All over the world, infants have an inborn need to interact with others.  This need and bond is especially important with an infant’s caregivers.  The Bernard van Leer Early Childhood Focus Series on the Developing Brain discusses “The Social Brain” of infants.

#1  Before infants learn to sit up, they learn to trust and enjoy others.  Parents are their children’s first teachers.  In the early months of infancy, babies should learn that they will consistently and calmly have their needs met in order to create trust and bonding.  Human interactions are guided by goals and beliefs so parenting styles differ across the world and even in your own neighborhood, but consistency is important.  Some parents are willing to let a young infant cry for a certain amount of time or in certain situations due to their beliefs and goals while others will not let an infant cry for even a short time due to their beliefs and goals for the child.  Babies learn from the consistent actions of parents and caregivers regardless of which parenting style is used.  What are your beliefs and goals for your infant’s next few months and first year?

If you plan to have help from a child care provider, make sure you discuss your beliefs and goals with her so you can both be consistent with your child.  How long to let a baby cry and how to comfort should be discussed as well as addressing how to help the child to go to sleep or learn to self-soothe.

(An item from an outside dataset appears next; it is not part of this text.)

0.1285], ["N", 0.1667, 0.1667, 0.1285], ["N", 0.3333, 0.5, 0.1285], ["N", 0.5, 0.8333, 0.1285], ["N", 0.5, 0.3333, 0.1285], ["N", 0.6667, 0.6667, 0.1285], ["N", 0.8333, 1.0, 0.1285], ["N", 0.6667, 0.1667, 0.1285], ["N", 0.8333, 0.5, 0.1285], ["N", 0.0, 0.8333, 0.1285], ["N", 1.0, 0.3333, 0.1285], ["Ga", 0.1667, 0.6667, 0.1716], ["Ga", 0.3333, 1.0, 0.1716], ["Ga", 0.1667, 0.1667, 0.1716], ["Ga", 0.3333, 0.5, 0.1716], ["Ga", 0.5, 0.8333, 0.1716], ["Ga", 0.5, 0.3333, 0.1716], ["Ga", 0.6667, 0.6667, 0.1716], ["Ga", 0.8333, 1.0, 0.1716], ["Ga", 0.6667, 0.1667, 0.1716], ["Ga", 0.8333, 0.5, 0.1716], ["Ga", 0.0, 0.8333, 0.1716], ["Ga", 1.0, 0.3333, 0.1716], ["N", 0.0, 0.5, 0.1857], ["N", 0.1667, 0.8333, 0.1857], ["N", 0.0, 0.0, 0.1857], ["N", 0.1667, 0.3333, 0.1857], ["N", 0.3333, 0.6667, 0.1857], ["N", 0.3333, 0.1667, 0.1857], ["N", 0.5, 0.5, 0.1857], ["N", 0.6667, 0.8333, 0.1857], ["N", 0.5, 0.0, 0.1857], ["N", 0.6667, 0.3333, 0.1857], ["N", 0.8333, 0.6667, 0.1857], ["N", 0.8333, 0.1667, 0.1857], ["Ga", 0.0, 0.5, 0.2288], ["Ga", 0.1667, 0.8333, 0.2288], ["Ga", 0.0, 0.0, 0.2288], ["Ga", 0.1667, 0.3333, 0.2288], ["Ga", 0.3333, 0.6667, 0.2288], ["Ga", 0.3333, 0.1667, 0.2288], ["Ga", 0.5, 0.5, 0.2288], ["Ga", 0.6667, 0.8333, 0.2288], ["Ga", 0.5, 0.0, 0.2288], ["Ga", 0.6667, 0.3333, 0.2288], ["Ga", 0.8333, 0.6667, 0.2288], ["Ga", 0.8333, 0.1667, 0.2288], ["N", 0.1667, 0.6667, 0.2429], ["N", 0.3333, 1.0, 0.2429], ["N", 0.1667, 0.1667, 0.2429], ["N", 0.3333, 0.5, 0.2429], ["N", 0.5, 0.8333, 0.2429], ["N", 0.5, 0.3333, 0.2429], ["N", 0.6667, 0.6667, 0.2429], ["N", 0.8333, 1.0, 0.2429], ["N", 0.6667, 0.1667, 0.2429], ["N", 0.8333, 0.5, 0.2429], ["N", 0.0, 0.8333, 0.2429], ["N", 1.0, 0.3333, 0.2429], ["H", 0.3333, 1.0, 0.2653], ["H", 0.1667, 0.1667, 0.2653], ["H", 0.3333, 0.5, 0.2653], ["H", 0.5, 0.8333, 0.2653], ["H", 0.6667, 0.6667, 0.2653], ["H", 0.6667, 0.1667, 0.2653], ["H", 0.8333, 0.5, 0.2653], ["H", 0.0, 0.8333, 0.2653], ["H", 1.0, 0.3333, 0.2653], ["O", 0.465, 0.8597, 0.7564], ["Al", 0.3046, 0.2928, 0.6728], ["O", 0.8433, 0.6808, 0.6569], ["Al", 0.8349, 0.0137, 0.943], ["O", 0.3429, 0.0444, 0.8765], ["O", 0.2541, 0.9981, 0.7877], ["O", 0.5646, 0.6245, 0.9081], ["O", 0.0227, 0.1019, 0.7385], ["O", 0.9747, 0.2699, 0.7842], ["O", 0.0945, 0.3542, 0.8519], ["O", 0.7313, 0.992, 0.7067], ["O", 0.74, 0.5238, 0.9172], ["O", 0.585, 0.0719, 0.8537], ["O", 0.3585, 0.1792, 0.9594], ["Y", 0.7492, 0.807, 0.7288], ["O", 0.1296, 0.3263, 0.9605], ["O", 0.6748, 0.4963, 0.8086], ["Y", 0.3734, 0.5785, 0.691], ["O", 0.1785, 0.7715, 0.7429], ["Al", 0.2079, 0.0926, 0.8771], ["O", 0.7591, 0.7534, 0.8539], ["O", 0.5429, 0.7036, 0.8016], ["O", 0.2877, 0.6209, 0.8615], ["O", 0.5578, 0.1752, 0.9115], ["O", 0.86, 0.696, 0.9606], ["Y", 0.4343, 0.3434, 0.8184], ["Al", 0.5566, 0.86, 0.7881], ["O", 0.8014, 0.3202, 0.8226], ["O", 0.1001, 0.5515, 0.8112], ["Y", 0.8032, 0.1178, 0.7537], ["O", 0.6096, 0.8045, 0.6581], ["O", 0.948, 0.288, 0.7187], ["Al", 0.3222, 0.7486, 0.7353], ["Y", 0.4534, 0.0603, 0.7655], ["O", 0.5254, 0.0131, 0.9571], ["O", 0.0229, 0.633, 0.9107], ["Y", 0.0668, 0.1918, 0.8245], ["O", 0.7058, 0.0139, 0.9174], ["O", 0.3093, 0.2573, 0.9043], ["Al", 0.9499, 0.4067, 0.7974], ["O", 0.4576, 0.5223, 0.8494], ["O", 0.4517, 0.4515, 0.6584], ["O", 0.5651, 0.5257, 0.9601], ["O", 0.7786, 0.4739, 0.7129], ["Y", 0.9491, 0.6474, 0.741], ["O", 0.6712, 0.3494, 0.6591], ["Y", 0.1565, 0.7839, 0.8043], ["Al", 0.7163, 0.1319, 0.8271], ["Al", 0.8698, 0.4873, 0.9309], ["O", 0.3277, 0.1552, 0.6599], ["O", 0.7343, 0.8975, 0.7703], ["Al", 0.5836, 0.9115, 0.6822], ["O", 0.8511, 0.3229, 0.9175], ["O", 0.2778, 0.3387, 0.7079], ["O", 0.6559, 0.1971, 0.7382], ["O", 0.6929, 0.8407, 0.9589], ["O", 0.8534, 0.8211, 0.9154], ["O", 0.5687, 0.8198, 0.8755], ["Al", 0.9835, 0.8316, 0.6725], ["O", 0.8895, 0.4707, 0.7699], ["Y", 0.9782, 0.1481, 0.6887], ["O", 0.1502, 0.8532, 0.9598], ["Y", 0.5154, 0.7985, 0.9263], ["Y", 0.1666, 0.17, 0.941], ["O", 0.3166, 0.7943, 0.9109], ["Y", 0.3229, 0.5809, 0.816], ["Y", 0.1571, 0.345, 0.7481], ["O", 0.8769, 0.5585, 0.8546], ["O", 0.0305, 0.9984, 0.862], ["O", 0.1545, 0.2834, 0.6567], ["O", 0.9771, 0.1497, 0.9173], ["O", 0.9816, 0.9794, 0.6591], ["Y", 0.665, 0.5259, 0.6815], ["Al", 0.7343, 0.4303, 0.8369], ["O", 0.8328, 0.1617, 0.9616], ["Y", 0.0607, 0.5341, 0.8655], ["Al", 0.9985, 0.8518, 0.942], ["Y", 0.5302, 0.3558, 0.9293], ["O", 0.9792, 0.7955, 0.7803], ["O", 0.5315, 0.0174, 0.6608], ["Al", 0.0014, 0.3195, 0.9331], ["O", 0.265, 0.6047, 0.6552], ["O", 0.8393, 0.0836, 0.8367], ["Al", 0.1725, 0.6303, 0.9313], ["O", 0.6378, 0.0516, 0.7935], ["O", 0.4124, 0.816, 0.7002], ["Y", 0.8164, 0.975, 0.8773], ["O", 0.4872, 0.2586, 0.7809], ["O", 0.5754, 0.3212, 0.8552], ["O", 0.2693, 0.5701, 0.7344], ["O", 0.2581, 0.2261, 0.8487], ["Y", 0.9553, 0.7631, 0.8757], ["O", 0.3172, 0.6716, 0.9574], ["O", 0.1439, 0.7766, 0.8519], ["Y", 0.6722, 0.4061, 0.7605], ["Y", 0.7531, 0.7222, 0.8], ["Y", 0.3362, 0.9878, 0.9292], ["Al", 0.5867, 0.6706, 0.8691], ["Y", 0.3807, 0.85, 0.8609], ["O", 0.1395, 0.8388, 0.6597], ["Y", 0.1289, 0.9792, 0.7499], ["O", 0.7376, 0.6321, 0.7546], ["O", 0.379, 0.8121, 0.812], ["O", 0.3248, 0.0528, 0.7251], ["Y", 0.2747, 0.4174, 0.8798], ["Y", 0.764, 0.2783, 0.6954], ["O", 0.5844, 0.6401, 0.7059], ["Al", 0.7111, 0.6587, 0.9347], ["O", 0.9587, 0.8235, 0.711], ["O", 0.9773, 0.9883, 0.9619], ["O", 0.0098, 0.5075, 0.9577], ["O", 0.6922, 0.3244, 0.9583], ["Al", 0.6904, 0.168, 0.9362], ["O", 0.1406, 0.4691, 0.9115], ["O", 0.1316, 0.9753, 0.9139], ["Al", 0.5246, 0.1653, 0.8733], ["O", 0.8484, 0.1954, 0.6594], ["O", 0.2612, 0.3658, 0.7939], ["Y", 0.3351, 0.975, 0.6842]]}, "definitions": "The barrier for holes is the channel's valence edge less the insulator's, and that for electrons is the insulator's conduction edge less the channel's. By our own rule, the glass's valence edge passes over one filled level for every 20 anions, which in oxides usually puts it 0.2 to 0.7 eV under the highest, and with nitrogen can put it further. Its conduction edge passes over up to as many empty levels that are spread over fewer than ten atoms.", "run_times": ["r²SCAN and HSE06 on the channel's crystal (4 atoms): 11 s on 16 vCPUs (Intel Xeon).", "melt, quench and vibrations of the glass with PET-MAD, 6 runs (105 atoms): 1,989 to 2,184 s each on 4 vCPUs (AMD EPYC).", "r²SCAN relaxation of the glass in the DFT code, 6 runs (105 atoms): 94 to 702 s each on 16 vCPUs (AMD EPYC, Intel Xeon).", "levels of the glass in the DFT code, once with HSE06 and twice with dielectric-dependent PBE0, 6 runs (105 atoms): 182 to 399 s each on 16 vCPUs (AMD EPYC, Intel Xeon).", "melt and quench of the insulator on the channel with PET-MAD, 10 runs (287 atoms): 1,051 to 1,559 s each on 16 vCPUs (AMD EPYC).", "r²SCAN relaxation of the stack in the DFT code, 10 runs (377 atoms): 304 to 1,069 s each on 16 vCPUs (AMD EPYC, Intel Xeon)."]}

#2  Babies love to look at faces and listen to people talk to them.  Many young babies prefer people to toys most of the time.  If young infants are given an active social life with a lot of eye contact, talking, singing, movement and gentle touch, babies establish trust and are able to develop the social part of their brain structure rapidly and deeply.  Small babies do not need a wide social network and to know many people, but those they are in contact with should provide rich social experiences.

Parents who need to have a caretaker help with their young infant should be sure the child care provider believes in providing eye contact, lots of talking and singing and touch.  Social interaction builds strong brains.

#3  Until about 5 months of age, infants have an extremely short attention span.  At the 5 month mark, most infants begin to recognize and respond to social cues such as repeatedly calling a child’s name and/or using a sing-song voice.  Interestingly, this is universal with parents all over the world engaging their infants in the same way.  Brain studies show the prefrontal cortex “lighting up” when a 5 month old begins to recognize these social cues.

When your child begins to respond to these cues, he/she has already developed the beginnings of trust and connections to his or her social world.   Continue the development by continuing to sing and talk, dance and hug, and add in books and quiet time routines.

Ask your child care provider if she reads to the children and provides them with books to chew on and look at.  Ask if she talks and sings to the children and observe interactions.  Talk about what is important to you now at 5 or 6 months and see if that meshes with her beliefs about infant development.

It does “take a village to raise a child” and differences among caregivers are normal and healthy for children to experience as long as each caregiver is consistent and open to discussion and thought.